To help the ethanol industry, Pruitt said the agency was considering a waiver from the Reid Vapor Pressure - a measure of gasoline volatility -- to allow year-around sales of E15.
To aid refiners, the agency is looking at ways to stabilize the RIN market, including possible limits on how long RINs can be held and who can buy and sell them, he said.
“The volatility of the RIN trading platform is creating instability across the entire RFS discussion. It’s in everybody’s best interest to get more clarity and confidence in how this RIN platform and relief needs to occur,” Pruitt said.
“It’s going to benefit the ethanol industry, benefit the ag sector and I think benefit those who are suffering with the RIN obligations. It is our hope that we can chart a path forward with Congress.”
Later in the day, leaders of the House Biofuels Caucus sent Pruitt a letter calling on the EPA to cease issuing the waivers.
The afternoon hearing before the Appropriations subcommittee included many questions about the EPA’s budgeted priorities, as well as policy questions. Panel Democrats broadly decried the proposed cut to EPA’s budget – about $2.5 billion, or 23 percent – while Republicans offered more pointed criticism of specific provisions they felt were underfunded.
But Pruitt’s broader job performance was also discussed as subcommittee Democrats said the EPA was not adequately responding to climate change.
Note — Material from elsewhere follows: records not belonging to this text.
1. CaZn11Si in C2/m, no. 12: ML-r2SCAN interband ε2 (2 eV) 36.8
2. TlGeBr3 in Pnma, no. 62: ML-r²SCAN+rVV10 and r²SCAN strongest infrared line's intensity 279 km/mol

Predictions of a model fitted to DFT (not simulated directly):

When Al4 Ga1 Sc3 Se2 Te8 (space group #1) is calculated with ML-r²SCAN+rVV10, the estimated smallest direct gap including spin–orbit coupling (SOC) is 1.10 eV. We ran ML-r2SCAN on Fe2 Pb1 Sr2 (space group #65) and found that its elastic stiffness constant C11 is 70 GPa.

Estimates, from a fitted model

Columns: ML-estimated band gap E_g [eV]; ML-estimated highest phonon frequency [cm⁻¹]; ML-estimated average volume per atom [Å³]
Co₀.₉₅Ba₀.₀₅Rh₂O₄ | 1.90, 635, 10.96
BaV₂FeAgO₈ | 1.63, 923, 13.90
SrFeTeF₀.₉₂Cl₀.₀₈ | 1.35, 319, 21.2
K₁₀Zn₄Ge₄Te₁₇ | 1.21, 245, 33.5
Zn₄SiS₄.₂Te₁.₈Co₀.₀₀₅ | 2.88, 494, 22.4
ZrNbN₃ | 1.55, 768, 11.37
YbH₂BrO₂ | 3.74, 2103, 12.51
KNb3(WO6)2 | 1.95, 929, 13.49
Fe₃Rb₅Cu₂Se₉ | 0.84, 292, 28.5
Lu₀.₇₄Pr₀.₂₆VO₄ | 3.52, 905, 13.48
NaBiSeO | 1.09, 453, 20.6
CaZn(CO₃)₂ | 5.97, 1436, 10.60
H₂Pb₀.₇₅Sn₀.₂₅C₂S₂N₂Br₂ | 2.84, 2872, 19.70
BiH3 (R-3) | 2.36, 2449, 16.48
Tb0.2Sm0.8ScO3 | 5.45, 681, 12.73
Li₂CoGeS₄ (Pmn2₁) | 2.16, 447, 19.72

Output of a DFT surrogate for possibly hypothetical materials (not first-principles results):

C10H6N2O2 (C2/c, #15) by ML-DFT (r2SCAN) → cohesive energy 5.3 eV/atom
RbSc(SeO3)2 (R-3m, #166) by ML-DFT (r2SCAN) → cohesive energy 4.6 eV/atom
Ba4Zr3Zn (Pmm2, #25) by ML-DFT (r2SCAN) → cohesive energy 3.1 eV/atom
Sr10Pu10O29 (Pmmm) by ML-DFT (r2SCAN) → cohesive energy 6.0 eV/atom
Ti3Nb2InCo4Ag (Imm2) by ML-DFT (r2SCAN) → cohesive energy 4.8 eV/atom
TaPtSi (Pnma) by ML-DFT (r2SCAN) → cohesive energy 6.8 eV/atom
Sc4BiBaSe2 (P2/m) by ML-DFT (r2SCAN) → cohesive energy 4.4 eV/atom
Ca6La3Ga6Cu2Rh (P4/mmm, #123) by ML-DFT (r2SCAN) → cohesive energy 3.5 eV/atom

| Formula | Functional | Remark | Unrelaxed work of separation [J/m²] |
|---|---|---|---|
| film of Mn3W on SiO2 | ML-r2SCAN meta-GGA | a learned potential made the glass | 1.56 |
| film of AgTl3 on HfO2 | ML-r2SCAN meta-GGA | a learned potential made the glass | 0.32 |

“I don’t know how the head of the Environmental Protection Agency can have so little concern about climate change,” Rep. Chellie Pingree, D-Maine, told Pruitt. “You do not seem to be serving our interests.”
Minnesota Democrat Betty McCollum criticized the EPA’s proposed rule released earlier this week to tweak the use of science in agency decision-making. McCollum said the policy would inadequately protect health records, an assertion Pruitt denied. She also said Pruitt’s documentation of death threats he’s received as EPA administrator was “not a satisfactory answer.” While many members of Congress have called on Pruitt in recent weeks to resign, McCollum chose to relay that message directly to the administrator on Thursday.
“You had an opportunity to come here today and say you were going to support peer-reviewed science that’s been used for decades. You had an opportunity to take full responsibility for any ethical lapses that you’ve had,” she said. “I’m going to say it clearly and straight to you, because I think you deserve that; Mr. Pruitt, I think it’s time that you resign.”
After both hearings had come to a close, Tom Cole, a Republican from Pruitt’s home state of Oklahoma, said the embattled administrator performed well as a witness.
“I know him well enough to not believe that he’s deliberately done anything wrong or that he’s made decisions in an inappropriate or unethical manner,” Cole said. “That’s just not the guy I know and I’ve known him a long time.”
Asked if Pruitt did enough on Thursday to hang onto his job, Cole said “there’s only one person’s thoughts that matter on that, and they’re not mine.” Alluding to the decision of whether or not to keep Pruitt that will ultimately be made by President Donald Trump, Cole noted that Trump likes Pruitt, and “I don’t think anything that happened today would undermine that opinion.”